COMMENSAL ISSUE 98


The Newsletter of the Philosophical Discussion Group
Of British Mensa

Number 98 : September 1999
13th July 1999 : Debbie Miller

SOME THOUGHTS AND A RESPONSE - RICK STREET (C97/19)

You argue that education is responsible for the ills of modern society and blame teachers for this with your concluding statement that, "All a teacher can really teach you … is how to be a teacher!".

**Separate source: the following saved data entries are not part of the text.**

Output of a DFT surrogate for materials that may not exist (not simulated directly).

When a neutral Ir monovacancy (VIr) in ScRhIrSi2 in No. 119 (under iridium-rich conditions) is calculated with ML-r2SCAN meta-GGA, the formation energy E_f is 2.4 eV.
When CaCeTlCl6 in No. 163 is calculated with ML-r2SCAN+U, the estimated energy gap is 2.2 eV.
We ran ML-r2SCAN meta-GGA on a (10-11)-oriented surface of BaLaZn2Sn2 in No. 164 and found that its work function is 3.0 eV.
When O replacing N (ON) in HfGe2N4 in No. 12 (optimal growth conditions for forming the defect) is calculated with ML-r2SCAN with HSE06 band edges (remark: further charges may be stable), the E_form (EF at midgap) is 0.3 eV.
When the (Fe_La + La_Fe) defect complex in FeLaPt2 in No. 123 (charge: 0) is calculated with ML-r2SCAN meta-GGA, the defect formation energy E_form of a closely spaced antisite pair is 2.7 eV.
We ran ML-r2SCAN meta-GGA on a neutral Ga monovacancy (VGa) in AlGaO3 in No. 15 (under gallium-rich conditions) and found that its formation energy E_f is 9.5 eV.
When Sr2TiO4 (001) deposited on Si (110), lattice match 3 is calculated with ML-r2SCAN+rVV10 with HSE06 band edges, the VBO (Sr2TiO4 relative to Si) is -3.0 eV.
We ran ML-r2SCAN meta-GGA on LiScRhBi in No. 216 (remark: without LO-TO splitting) and found that its highest Γ-point phonon frequency is 312 cm⁻¹.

Neural-network predictions for possibly hypothetical materials

Task: estimate the ML-r2SCAN+rVV10 with HSE06 band edges result for single-layer Sb$_{2}$Te$_{3}$ contacted by As(0001) (remark: this method failed a lab check).
Answer: electron barrier -0.11 eV

Q: What does ML-r2SCAN meta-GGA give for a neutral Y vacancy in LiSrYS3 (Pnma) (Y-rich)?
A: The formation energy is 9.54 eV.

YZnIn2 [Pnma] | ML-r²SCAN | percentage of solar radiation absorbed by an opaque slab 38 %
Sr3Cr5Zn6 [C2] | ML-r²SCAN | unscreened free-carrier plasma energy ħω_p 1.9 eV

Estimates, from a fitted model

For each compound: ML-estimated phonon thermal conductivity [W m⁻¹ K⁻¹]; ML-estimated shear modulus [gigapascals]; ML-estimated thermal conductivity [W m⁻¹ K⁻¹]; ML-estimated Young's modulus [GPa]; ML-estimated hardness [gigapascals]
La0.89Fe4Sb12.01As0.01: 1.52 60 1.84 142 4.62
YSiTe3: 1.77 14.9 1.50 37.3 1.83
Cu0.51Ag0.49InTe2 (copper silver indium telluride): 2.02 16.8 1.87 45.1 1.56
intermetallic EuZn2Bi2: 1.92 19.3 2.30 48.6 1.75
intermetallic CoInTa: 5.7 72 7.2 193 7.4
W0.06Tb0.94N (tungsten terbium nitride) [Fm-3m]: 7.6 110 5.8 263 13.2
# Neural-network predictions (not first-principles results)

We ran ML-r²SCAN on RuHf8Sb7O32 (P1) and found that its cohesive energy is 6.0 eV/atom.
We ran ML-r2SCAN+rVV10 on Tl2SeBr4 (I4/mmm) and found that its cohesive energy is 2.5 eV/atom.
ML estimates:

formula & space group & system & method & work function [eV] \\
\hline
Be1 Sb1 & P6_3/mmc, hexagonal & (11-23) surface & ML-r²SCAN & 4.67 \\
Bi2 Li1 & C2/m, monoclinic & (100) surface & ML-r²SCAN & 3.82 \\
Rh1 Si2 & Fd-3m, cubic & (210) surface & ML-r²SCAN & 4.76 \\
Sr4Al5 & I4/mmm & (001) surface & ML-r²SCAN & 2.52 \\
La4 Rh1 Zn1 & F-43m, cubic & (100) surface & ML-r²SCAN & 2.74 \\
Cu1 Mg1 Sc2 & P4mm, tetragonal & (110) surface & ML-r²SCAN & 3.57 \\
Cs1 N5 Zr4 & R-3m, rhombohedral & (10-11) surface & ML-r2SCAN+rVV10 & 2.34 \\
Fe1 N2 Ti4 & Cmcm, orthorhombic & (001) surface & ML-r²SCAN & 3.64 \\
N1 V2 & I4/m, tetragonal & (103) surface & ML-r²SCAN & 3.62 \\
Ho5 S4 V1 & Immm, orthorhombic & (110) surface & ML-r²SCAN & 2.69 \\
PaAu2 & P6/mmm & (10-11) surface & ML-r2SCAN+rVV10 & 3.82 \\
Be1 N2 Ta3 Te2 Zr3 & Cmcm, orthorhombic & (130) surface & ML-r²SCAN & 3.67 \\
Mo1 Nb1 S8 W2 & Pmm2, orthorhombic & (111) surface & ML-r2SCAN+rVV10 & 5.49 \\
H1 Sc2 Sn1 & P6_3/mmc, hexagonal & (10-11) surface & ML-GGA-PBEsol & 3.67 \\
Mn1 Pb1 Pd2 & Fm-3m, cubic & (331) surface & ML-r²SCAN & 4.23 \\
Cu4 La10 Te11 & P-3m1, trigonal & (0001) surface & ML-r2SCAN+rVV10 & 4.60 \\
Approximate values from a learned model for real and hypothetical materials

compound & symmetry & system & method & tensile surface stress averaged over directions [N/m] \\
\hline
orthorhombic ScNiIn(011) surface & Pmma & - & ML-DFT-r2SCAN & 1.08 \\
triclinic Ca2Te4O11(010) surface & P-1 & - & ML-DFT-r2SCAN & 0.20 \\
Sc4MnAl2Bi2Au & I4mm & (001) surface & ML-r²SCAN+rVV10 & 1.37 \\
orthorhombic MgZnO2(100) surface & Pmc21 & - & ML-r²SCAN+rVV10 & -1.03 \\
monoclinic Sr26Ge7Bi21O2(111) surface & C2/m & - & ML-DFT-r2SCAN & 0.38 \\
tetragonal Tl4SrTe3(100) surface & I4/mcm & - & ML-r²SCAN+rVV10 & 0.22 \\
tetragonal La3Ni2P2C3(101) surface & I4/mmm & - & ML-DFT-r2SCAN & 0.68 \\
orthorhombic La3Rh2Ga2(100) surface & Pbcm & - & ML-DFT-r2SCAN & 1.07 \\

Perhaps this is so, but only if you accept a narrow and limiting definition of education. By this I mean accepting education as being solely concerned with teaching while ignoring the complementary aspect of learning. I’ll explain my point -

The Collins Compact Dictionary gives the following as a definition of "to educate":

  1. provide schooling for
  2. teach
  3. train mentally and morally
  4. train
  5. improve, develop.

It is the fifth part that supports my claim that you cannot talk about teaching (or training) without looking to its impact in terms of improving/developing the individual i.e. learning. When you do this something happens to your thoughts about what schools, education and teachers are there for - we realise that they are there to provide the opportunity (no, one of many opportunities) for an individual to learn. But the individual is not a Dickensian pupil, a passive and empty receptacle, to be filled up with knowledge. The individual has to take responsibility for his/her own learning. Okay, so I hear you cry that a child in primary school does not have the autonomy to take responsibility for learning, perhaps that is where the child’s parents come in!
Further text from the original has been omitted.